A radioactive isotope has a half-life of years. How long will it take the activity to reduce to a) 3.125%, b) 1% of its original value?

Solution:

Half-life of the radioactive isotope = T years

Original amount of the radioactive isotope = N0

(a) After decay, the amount of the radioactive isotope = N

It is given that only 3.125% of Nremains after decay. Hence, we can write:

$\frac{N}{N_{0}}=3.125 \%=\frac{3.125}{100}=\frac{1}{32}$

But $\frac{N}{N_{0}}=e^{-\lambda t}$

Where,

λ = Decay constant

t = Time

$\therefore-\lambda t=\frac{1}{32}$

$-\lambda t=\ln 1-\ln 32$

 

$-\lambda t=0-3.4657$

$t=\frac{3.4657}{\lambda}$

Since $\lambda=\frac{0.693}{T}$

$\therefore t=\frac{3.466}{\frac{0.693}{T}} \approx 5 T$ years

Hence, the isotope will take about 5T years to reduce to 3.125% of its original value.

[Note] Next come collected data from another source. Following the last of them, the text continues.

Compound  Symmetry  System  Method  Remark  Result  experiment
Σ19 (116)[1-10] symmetric tilt grain boundary in diamond-cubic Si  -  -  r²SCAN  from thin grains and few k-points, so it can be tenths of an eV off; a lower structure may exist; may depend on the cell's size  computed bandgap 0.84 eV  -
NaCl  Fm-3m, cubic  mode I cleavage on (211), both surfaces Na–Cl terminated, initial interplanar distance 1.14 Å at the cleavage plane  r²SCAN  on a k-mesh that may miss the band edges  computed energy gap E_g with the separation across the cleavage plane rigidly increased by 0.15 Å 5.95 eV; computed energy gap E_g with the separation across the cleavage plane rigidly increased by 0.3 Å 5.83 eV; computed energy gap E_g with the separation across the cleavage plane rigidly increased by 0.45 Å 5.66 eV; computed energy gap E_g with the separation across the cleavage plane rigidly increased by 0.6 Å 5.48 eV; computed energy gap E_g with the separation across the cleavage plane rigidly increased by 0.8 Å 5.22 eV; computed energy gap E_g with the separation across the cleavage plane rigidly increased by 0.85 Å 5.15 eV  -
GaN  P63mc, hexagonal  wurtzite-type, sheared along [-12-10] on (10-11) with the remaining stresses relaxed to zero  HSE06 on r2SCAN geometries  on a coarse k-mesh that may miss the band edges  band-gap energy at the highest point of the r2SCAN stress–strain curve 2.02 eV  -
the Σ17 (223)[1-10] symmetric tilt grain boundary in diamond-cubic Ge  -  -  HSE06  from thin grains and few k-points, so it can be tenths of an eV off; a lower structure may exist; may depend on the cell's size  computed bandgap 0.79 eV; highest filled level measured from the bulk valence band maximum -0.22 eV; lowest empty level relative to the bulk CBM -0.14 eV  -
free-standing monolayer GaTe  -  -  HSE06  -  computed bandgap 2.17 eV  -
the Σ9 (221)[1-10] symmetric tilt grain boundary in diamond-cubic C  -  -  HSE06  from thin grains and few k-points, so it can be tenths of an eV off  computed bandgap 5.51 eV; highest filled level measured from the bulk valence band maximum -0.19 eV; lowest empty level relative to the bulk CBM -0.04 eV  -
AlN  P63mc, hexagonal  ordered alloy with silicon at a site fraction x = 1/8 on the nitrogen sublattice, wurtzite, charge-neutral Al8N7Si supercell, space group P3m1, uniaxial tension along [0001], other stress components relaxed  HSE06 on r2SCAN geometries  on a coarse k-mesh that may miss the band edges  band gap at the r2SCAN peak stress (highest occupied to lowest unoccupied level, zero if the solute adds carriers) 0.00 eV  -
InP  F-43m, cubic  fully relaxed (110)[001] shear deformation  r²SCAN  on a k-mesh that may miss the band edges  computed bandgap under a shear strain of 17.5% 0.17 eV; computed bandgap under a shear strain of 21% 0.00 eV; computed bandgap under a shear strain of 24.5% 0.00 eV; computed bandgap under a shear strain of 26.2% 0.00 eV; computed bandgap under a shear strain of 27.1% 0.00 eV; computed bandgap under a shear strain of 28% 0.00 eV  -
Al2O3  R-3c, rhombohedral  mode I cleavage on (11-20), corundum structure, cleaved between layers 0.54 Å apart, both surfaces O-terminated  r²SCAN  on a k-mesh that may miss the band edges  computed E_g in the large-separation limit of rigid cleavage 2.50 eV  -
SiO2  P3121, trigonal  α-quartz structure, uniaxial strain perpendicular to the (0001) plane, in-plane lattice parameters fixed  r²SCAN  on a k-mesh that may miss the band edges  computed band gap at 30% tensile strain 3.30 eV; computed band gap at 33% tensile strain 2.80 eV; computed band gap at 36% tensile strain 2.28 eV; computed band gap at 39% tensile strain 1.77 eV; computed band gap at 40.5% tensile strain 1.52 eV; computed band gap at 42% tensile strain 1.32 eV  -
TiO2  P42/mnm, tetragonal  mode I cleavage on (100), rutile phase, oxygen termination on both faces, cut through a 0.50 Å interlayer gap  r²SCAN  on a k-mesh that may miss the band edges  computed E_g in the large-separation limit of rigid cleavage 2.34 eV  -
GaAs  F-43m, cubic  fully relaxed (001)[100] shear deformation  HSE06 on r2SCAN geometries  on a coarse k-mesh that may miss the band edges  band-gap energy at the highest point of the r2SCAN stress–strain curve 0.00 eV  -
Σ19 (116)[1-10] symmetric tilt grain boundary in rock-salt MgO  -  -  PBEsol  from thin grains and few k-points, so it can be tenths of an eV off  computed bandgap 2.58 eV  -
SiC  F-43m, cubic  fully relaxed (111)[11-2] shear deformation  HSE06 on r2SCAN geometries  on a coarse k-mesh that may miss the band edges  band-gap energy at the highest point of the r2SCAN stress–strain curve 0.00 eV  -
ZnO  P63mc, hexagonal  wurtzite-type, sheared along [0001] on (10-10) with the remaining stresses relaxed to zero  HSE06 on r2SCAN geometries  past the first instability in r2SCAN; on a coarse k-mesh that may miss the band edges  band-gap energy at the highest point of the r2SCAN stress–strain curve 2.13 eV  -
NiSi  Pnma  free-standing 0.43 nm diameter [010] nanowire, 4 atoms per repeat, as Ni2Si2  PBEsol on rescaled r2SCAN geometries  -  computed band gap 0.28 eV  undoped NiSi (Pnma): band gap = 0 eV (a metal, no gap)
TiSi2  Fddd  free-standing 0.79 nm diameter [001] nanowire, with a the shortest axis and c the longest, 30 atoms per repeat, as Ti10Si20  r²SCAN  partly reconstructed from the ideal cut  computed band gap 0.15 eV  undoped TiSi2 (Fddd): band gap = 0 eV (a metal, no gap)
BN  P63/mmc  cleavage on the (0001) plane, layered hexagonal structure, cut between atomic planes 3.26 Å apart, with B and N outermost on both sides  r2SCAN+rVV10  on a k-mesh that may miss the band edges  computed E_g in the large-separation limit of rigid cleavage 4.88 eV  -
Ga2O3  C2/m  β-gallia-type structure, axes b < c < a, β = 104°, in uniaxial strain normal to (100), lateral lattice held  r²SCAN  on a k-mesh that may miss the band edges  computed band gap at 0% tensile strain 2.96 eV; computed band gap at 1.2% tensile strain 2.86 eV; computed band gap at 3% tensile strain 2.70 eV; computed band gap at 6% tensile strain 2.43 eV; computed band gap at 7.5% tensile strain 2.32 eV  -
(111) twin boundary in m-HfO2  -  -  PBEsol  from thin grains and few k-points, so it can be tenths of an eV off; the two grains' band edges are offset, which narrows the gap  computed bandgap 3.74 eV  -
Sb2Te3  R-3m  cleavage on the (0001) plane, tetradymite structure, cut between atomic planes 2.98 Å apart, with Te outermost on both sides  r2SCAN+rVV10  on a k-mesh that may miss the band edges  computed energy gap E_g with the separation across the cleavage plane rigidly increased by 1.05 Å 0.50 eV; computed energy gap E_g with the separation across the cleavage plane rigidly increased by 1.4 Å 0.52 eV; computed energy gap E_g with the separation across the cleavage plane rigidly increased by 1.9 Å 0.54 eV; computed energy gap E_g with the separation across the cleavage plane rigidly increased by 2.6 Å 0.56 eV; computed energy gap E_g with the separation across the cleavage plane rigidly increased by 3.6 Å 0.57 eV  -
LiNbO3  R3c, rhombohedral  LiNbO3-type, (01-12)[0-111] shear, other stress components relaxed  HSE06 on r2SCAN geometries  on a coarse k-mesh that may miss the band edges  band-gap energy at the highest point of the r2SCAN stress–strain curve 4.82 eV  -
MoSi2  I4/mmm  free-standing 0.58 nm diameter [110] nanowire, 9 atoms per repeat, as Mo3Si6  PBEsol + non-self-consistent spin-orbit coupling on rescaled r2SCAN geometries  partly reconstructed from the ideal cut  computed band gap 0.19 eV  -
PbTe  Fm-3m  cleavage on the (100) plane, cut between atomic planes 3.27 Å apart, with Pb and Te outermost on both sides  r²SCAN  on a k-mesh that may miss the band edges  computed energy gap E_g with the separation across the cleavage plane rigidly increased by 1.4 Å 1.19 eV; computed energy gap E_g with the separation across the cleavage plane rigidly increased by 1.9 Å 1.16 eV; computed energy gap E_g with the separation across the cleavage plane rigidly increased by 2.6 Å 1.15 eV; computed energy gap E_g with the separation across the cleavage plane rigidly increased by 3.6 Å 1.15 eV  -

(b) After decay, the amount of the radioactive isotope = N

It is given that only 1% of Nremains after decay. Hence, we can write:

$\frac{N}{N_{0}}=1 \%=\frac{1}{100}$

But $\frac{N}{N_{0}}=\mathrm{e}^{-\lambda t}$

$\therefore \mathrm{e}^{-\lambda t}=\frac{1}{100}$

$-\lambda t=\ln 1-\ln 100$

$-\lambda t=0-4.6052$

$t=\frac{4.6052}{\lambda}$

Since, λ = 0.693/T

$\therefore t=\frac{4.6052}{\frac{0.693}{T}}=6.645 T$ years

Hence, the isotope will take about 6.645T years to reduce to 1% of its original value.